Finally, on the far right is chromatic’s Extreme Programming Pocket Guide, which I really liked, and still think about when I think about how to build software alone or as a team.
Shelf 4: TCP/IP Illustrated and other thick books
So many thick books on this shelf! TCP/IP Illustrated gets a lot more shelf space than I think it deserves. Or, maybe what I mean is: volumes 2 and 3 never really moved me. The first one taught me almost everything I know about how the Internet works. (This is a mixed blessing, because it is (and I am) pretty out of date.) Advanced Programming in the Unix Environment came strongly recommended, but it’s absurdly thick. I am never going to read that book.
The Pragmatic Programmer is a book that I read at just the right time. I bet if I tried to read it now, I’d be bored and feel like it was just restating well-understood things. When I read it, I only sort of understood them.
I think I read The Unix Programming Environment, but I should re-read it. It’s short, and I’ve had a few people tell me how much it changed their lives. and it’s short.
The Mythical Man Month is here, and I think its reputation is well-deserved. Also More Programming Pearls… but no Programming Pearls! Maybe I loaned it out? That book on Algol was surprisingly really good. I still haven’t made it far into Crafting Interpreters, which makes me feel bad. On the far right is a printed and bound Z-Machine specification.
Finally, don’t miss Andy Lester’s Land the Tech Job You Love. It’s good advice, and I will always associate it with the series of conference talks he did on the subject, including a slide that said “cow eye sucker”.
Shelf 5: the bottom shelf
Honestly, this whole exercise has felt really weird. Why are my books organized like this? Why do I have so many that I haven’t read? Why am I posting this? I don’t know, but I guess I’m just happy to be keeping busy. It’s well below freezing outside and I don’t like being idle. The last shelf does not bring me to any realization about my books or their organization.
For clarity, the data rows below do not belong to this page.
Computed values

## PtSr<sub>3</sub> (P6<sub>3</sub>22)
PBEsol results
atomic volume: 40.4 Å3/atom

## Al<sub>3</sub>Co<sub>3</sub>Nb<sub>2</sub>TaLi<sub>3</sub> (Imm2)
r2SCAN+rVV10 results
atomic volume: 12.8 Å3/atom

## ordered Mg<sub>0.25</sub>Cd<sub>0.375</sub>Hg<sub>0.375</sub>Se<sub>0.25</sub>Te<sub>0.75</sub> (P1)
r2SCAN results
atomic volume: 33.4 Å3/atom

## Ta4CoAl (P4/mcc)
r2SCAN results
atomic volume: 16.4 Å3/atom

## ordered InP<sub>0.8</sub>Sb<sub>0.2</sub> (Imm2)
MACE-MPA-0 (machine-learned potential) results
atomic volume: 28.2 Å3/atom

## Nb<sub>2</sub>SiSTe (P3m1)
rev-vdW-DF2 results
atomic volume: 20.8 Å3/atom

## Bi<sub>5</sub>Hf<sub>4</sub>Sb<sub>3</sub> (Fmm2)
r2SCAN results
atomic volume: 25.9 Å3/atom

## ordered Sr<sub>0.5</sub>Ca<sub>0.5</sub>PtSi<sub>0.5</sub>Ge<sub>2.5</sub> (Amm2)
r2SCAN results
atomic volume: 19.8 Å3/atom

## Al<sub>5</sub>V (P6<sub>3</sub>22)
MACE-MPA-0 (machine-learned potential) results
atomic volume: 15.0 Å3/atom

## ordered Mg<sub>0.6</sub>Hg<sub>0.4</sub>Se (I-4m2)
r2SCAN results
atomic volume: 27.6 Å3/atom

## PdV<sub>2</sub>Ta<sub>3</sub> (Cmmm)
PBEsol results
atomic volume: 15.6 Å3/atom

## ordered Sn<sub>2.5</sub>Ge<sub>0.5</sub>N<sub>4</sub> (R-3m)
LDA results
atomic volume: 12.8 Å3/atom

## ordered W<sub>0.5</sub>Mo<sub>0.5</sub> (Cmme)
MACE-MPA-0 (machine-learned potential) results
atomic volume: 15.9 Å3/atom

## ZnPtCu<sub>3</sub> (C2/c)
HSE06 results
atomic volume: 13.1 Å3/atom

## Mo2CoNiGe2 (Pmc21)
PBEsol results
atomic volume: 13.1 Å3/atom

## YScTa2Ir4Sb2P2 (Pm)
HSE06 results
atomic volume: 19.2 Å3/atom

## Ga<sub>3</sub>As<sub>2</sub>Sb (Cmc2<sub>1</sub>)
PBEsol results
atomic volume: 24.5 Å3/atom

## ordered SrGaTa<sub>0.5</sub>Nb<sub>0.5</sub>O<sub>5</sub> (P-1)
r2SCAN results
atomic volume: 13.7 Å3/atom

## Pt<sub>4</sub>NiU (F-43m)
PBEsol results
atomic volume: 16.5 Å3/atom

## SnHf<sub>2</sub>SSe<sub>5</sub> (Cm)
r2SCAN+D3(BJ) results
atomic volume: 25.5 Å3/atom

## RhRu<sub>3</sub>Zr<sub>4</sub> (Amm2)
PET-OMAD-S (machine-learned potential) results
atomic volume: 17.2 Å3/atom

## Pd<sub>6</sub>MnV<sub>2</sub> (C2/m)
PBEsol results
remark: doubtful
atomic volume: 13.9 Å3/atom

## Co<sub>3</sub>Rh (P6<sub>3</sub>/mmc)
MACE-MPA-0 (machine-learned potential) results
atomic volume: 11.9 Å3/atom

## Nb<sub>2</sub>HfSb (Cmcm)
PET-MAD-S 1.6 (machine-learned potential) results
atomic volume: 20.0 Å3/atom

It’s just more books.
On the far left is a big deal, Object-Oriented Software Construction, a book from the late 80s, about OO programming. Its author, Bertrand Meyer, was the creator of Eiffel, and so also the author of that Eiffel book on shelf two that I didn’t read. I also didn’t read his book Reusable Software, right on this shelf. It was a gift from my friend Stevan. He moved to Europe and before doing so handed me a big box full of programming books that he (correctly) thought I might like having. Also, he drove down from Connecticut to do it. What a guy!
If you squint, you can see Programming with curses, which of course I never
bothered reading because I don’t write C. There are two books on make
, and I
read the O’Reilly one. The eXtreme Programming eXplained book was another
important one for my thinking about software development. I’ve since picked up
the second edition, but not read it yet.
Applied Cryptography was a gift, and I read a respectable 20% or so of it. I don’t know that I’ll go back, but it was clearly a good book. Model-Based Development was written by one of my dad’s frat brothers, but actually does look good. I’ll get to it, maybe. The Dragon Book is here, but not because I planned to write a compiler. I just took it when we moved from an office to a co-working space ten years ago. I didn’t want it to get lost. Finally, Software Tools (in Ratfor) and Software Tools in Pascal. The first one was good, and the second one got us the excellent paper Why Pascal is Not My Favorite Programming Language.
Lately, I’m mostly reading technical books on O’Reilly Learning, either on my desktop monitor or on my iPad. This is nice because I can have the text in front of me while I edit code. It’s not nice because it’s easy to be distracted by everything else on my computer. Also, it’s harder to sit in the park and read on an iPad. Maybe when the weather is better, I’ll try to pick one of these to read through while sitting in the sun. Maybe one of those Bertrand Meyer books, or ML for the Working Programming. Something old and dead and without any direct application. That sounds like a nice time.